Accordingly, in that regard, insufficient reasons are stated for the contested decision.

134

Next, with regard to the alleged infringement of the principle of audi alteram partem giving rise to an infringement of the Commission’s rights of defence, it is sufficient to recall that Eni, as it rightly points out, raised the complaint of a lack of reasoning in its application at first instance. Consequently, since the Commission had the opportunity to state its position in full on that complaint in its defence and at the hearing at first instance, it is not possible to find that there has been any infringement of the principle of audi alteram partem harming the Commission’s rights of defence.

135

In addition, as is apparent from the case-law cited in paragraph 128 of the present judgment, the Commission is required to give sufficient reasons at the same time as the contested decision is adopted. Therefore it does not appear that more extensive information that the Commission, in the absence of any alleged infringement of the principle of audi alteram partem, could have given to the General Court would have been likely to affect in any way the result of the judgment under appeal.

136

With regard to the argument that Eni, during the procedure before the Commission, had not yet raised the point that the addressees of the Polypropylene and PVC II decisions, on the one hand, and of the contested decision, on the other, were not identical, it suffices to recall that, as Eni has rightly pointed out, there is no provision of European Union law requiring the addressee of a Statement of Objections to dispute its various factual or legal elements during the administrative procedure.

137

In those circumstances, the General Court did not err in law by holding that the Commission, in the contested decision, did not provide sufficient detailed and precise evidence in the contested decision to support a finding that the same ‘undertaking’ within the meaning of Article 101 TFEU had repeated an infringement and by annulling, consequently, Article 2(c) of the contested decision, in so far as it sets the fine imposed on Eni at EUR 272.25 million.

138

Accordingly, since the single ground of appeal put forward by the Commission in support of its cross-appeal is unfounded, it must be dismissed.

Costs

139

Under Article 184(2) of the Rules of Procedure, where the appeal is unfounded, the Court of Justice is to make a decision as to the costs.
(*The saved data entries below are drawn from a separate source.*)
Computed values

the aqueous equilibrium [PtCl3(H2O)]⁻ ⇌ [PtCl3(OH)]²⁻ + H⁺ by LC-ωPBE-D3(BJ)/SMD//B3LYP-D4 with no outer waters and a literature proton hydration energy (remark: the same calculation in ωB97M-V/SMD missed its lab check; the method's mean absolute error on like measurements is 4.1 log units) -> acid ionization constant (pK_a) at 25 °C 11.2
dissociation of [TaF(OH)5]⁻ into [TaOF(OH)4]²⁻ and H⁺ in water by ωB97M-V/SMD//B3LYP-D4 with 12 explicit outer waters (remark: this method missed its lab check; the method's mean absolute error on like measurements is 1.6 log units) -> acid ionization constant (pK_a) at 25 °C 6.2, standard molar Gibbs energy of reaction at 25 °C 35.3 kJ/mol
conversion of [ReO3(OH)(H2O)] to [ReO4]⁻ in water by H⁺ dissociation coupled with H2O elimination by ωB97M-V/SMD//B3LYP-D4 with 12 explicit outer waters plus a DLPNO-CCSD(T) correction found without them (remark: the same calculation in ωB97M-V/SMD missed its lab check; the method's mean absolute error on like measurements is 1.9 log units; a species may have a lower form) -> acid ionization constant (pK_a) at 25 °C -5.8
aqueous-phase deprotonation step [TiOCl2(H2O)3] → [TiOCl2(OH)(H2O)2]⁻ + H⁺ by r²SCAN-D4/SMD//B3LYP-D4 with 12 explicit outer waters (remark: the same calculation in ωB97M-V/SMD missed its lab check; the method's mean absolute error on like measurements is 2.6 log units) -> acid ionization constant (pK_a) at 25 °C 3.4
equilibrium [OsO4(OH)]⁻(aq) + H2O ⇌ [OsO4(OH)2]²⁻(aq) + H⁺(aq) by ωB97M-V/SMD//B3LYP-D4 with 12 explicit outer waters plus a DLPNO-CCSD(T) correction found without them (remark: the same calculation in ωB97M-V/SMD missed its lab check; the method's mean absolute error on like measurements is 1.9 log units) -> acid ionization constant (pK_a) at 25 °C 15.5
dissociation of [MoO2(O2)(OH)]⁻ into [MoO3(O2)]²⁻ and H⁺ in water, ligand, in any protonation state: peroxide by DLPNO-CCSD(T)/CBS//B3LYP-D4 plus ωB97M-V/SMD solvation with no outer waters and a literature proton hydration energy (remark: the same calculation in ωB97M-V/SMD missed its lab check; the method's mean absolute error on like measurements is 4.4 log units) -> acid ionization constant (pK_a) at 25 °C 13.0
the aqueous equilibrium [La(OH)2(H2O)5]⁺ ⇌ [La(OH)3(H2O)4] + H⁺ by r²SCAN-D4/SMD//B3LYP-D4 with no outer waters and a literature proton hydration energy (remark: the same calculation in ωB97M-V/SMD missed its lab check; the method's mean absolute error on like measurements is 4.0 log units) -> acid ionization constant (pK_a) at 25 °C 14.4
aqueous equilibrium [Co(OH)3(H2O)2]⁻ ⇌ [Co(OH)4]²⁻ + H2O + H⁺ by PBE0-D3(BJ)/SMD//B3LYP-D4 with 12 explicit outer waters (remark: the same calculation in ωB97M-V/SMD missed its lab check; the method's mean absolute error on like measurements is 2.2 log units) -> acid ionization constant (pK_a) at 25 °C 9.6
ionization of [Al(C3H3O4)(H2O)4]²⁺ in water to H⁺ and the conjugate base [Al(C3H2O4)(H2O)4]⁺, ligand, in any protonation state: malonate by DLPNO-CCSD(T)/CBS//B3LYP-D4 plus ωB97M-V/SMD solvation with no outer waters and a literature proton hydration energy (remark: the same calculation in ωB97M-V/SMD missed its lab check; the method's mean absolute error on like measurements is 4.4 log units) -> acid ionization constant (pK_a) at 25 °C -5.4
aqueous equilibrium [VOF3(OH)(H2O)]⁻ ⇌ [VO2F3]²⁻ + H2O + H⁺ by ωB97M-V/SMD//B3LYP-D4 with no outer waters and a literature proton hydration energy (remark: this method missed its lab check; the method's mean absolute error on like measurements is 4.1 log units) -> acid ionization constant (pK_a) at 25 °C 4.0, standard molar Gibbs energy of reaction at 25 °C 22.7 kJ/mol
the aqueous equilibrium [Ga(NH2OH)(H2O)5]³⁺ ⇌ [Ga(NH2OH)(OH)(H2O)4]²⁺ + H⁺, ligand, in any protonation state: hydroxylamine by PBE0-D3(BJ)/SMD//B3LYP-D4 with 12 explicit outer waters (remark: the same calculation in ωB97M-V/SMD missed its lab check; the method's mean absolute error on like measurements is 2.2 log units) -> acid ionization constant (pK_a) at 25 °C 0.5
the aqueous equilibrium [Co(C3H4N2)(H2O)5]³⁺ ⇌ [Co(C3H3N2)(H2O)5]²⁺ + H⁺, ligand, in any protonation state: imidazole by ωB97M-V/SMD//B3LYP-D4 with 12 explicit outer waters (remark: this method missed its lab check; the method's mean absolute error on like measurements is 1.6 log units; a ligand is largely a radical, so the oxidation state is only formal; a species may have a lower form) -> acid ionization constant (pK_a) at 25 °C -4.0, standard molar Gibbs energy of reaction at 25 °C -22.5 kJ/mol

Under Article 138(1) of those Rules, applicable to the procedure on appeal pursuant to Article 184(1) thereof, the unsuccessful party is to be ordered to pay the costs if they have been applied for in the successful party’s pleadings.

140

As regards the main appeal, since the Commission applied for costs against Eni and since Eni was unsuccessful, it must be ordered to pay the costs.

141

As regards the cross-appeal, since Eni applied for costs against the Commission and since the Commission’s single ground of appeal was unsuccessful, it must be ordered to pay the costs.

 

On those grounds, the Court (First Chamber) hereby:

 

1.

Dismisses the main appeal and the cross-appeal;

 

2.

Orders Eni SpA to pay the costs of the main appeal;

 

3.

Orders the European Commission to pay the costs of the cross-appeal.

 

[Signatures]


( *1 ) Language of the case: Italian.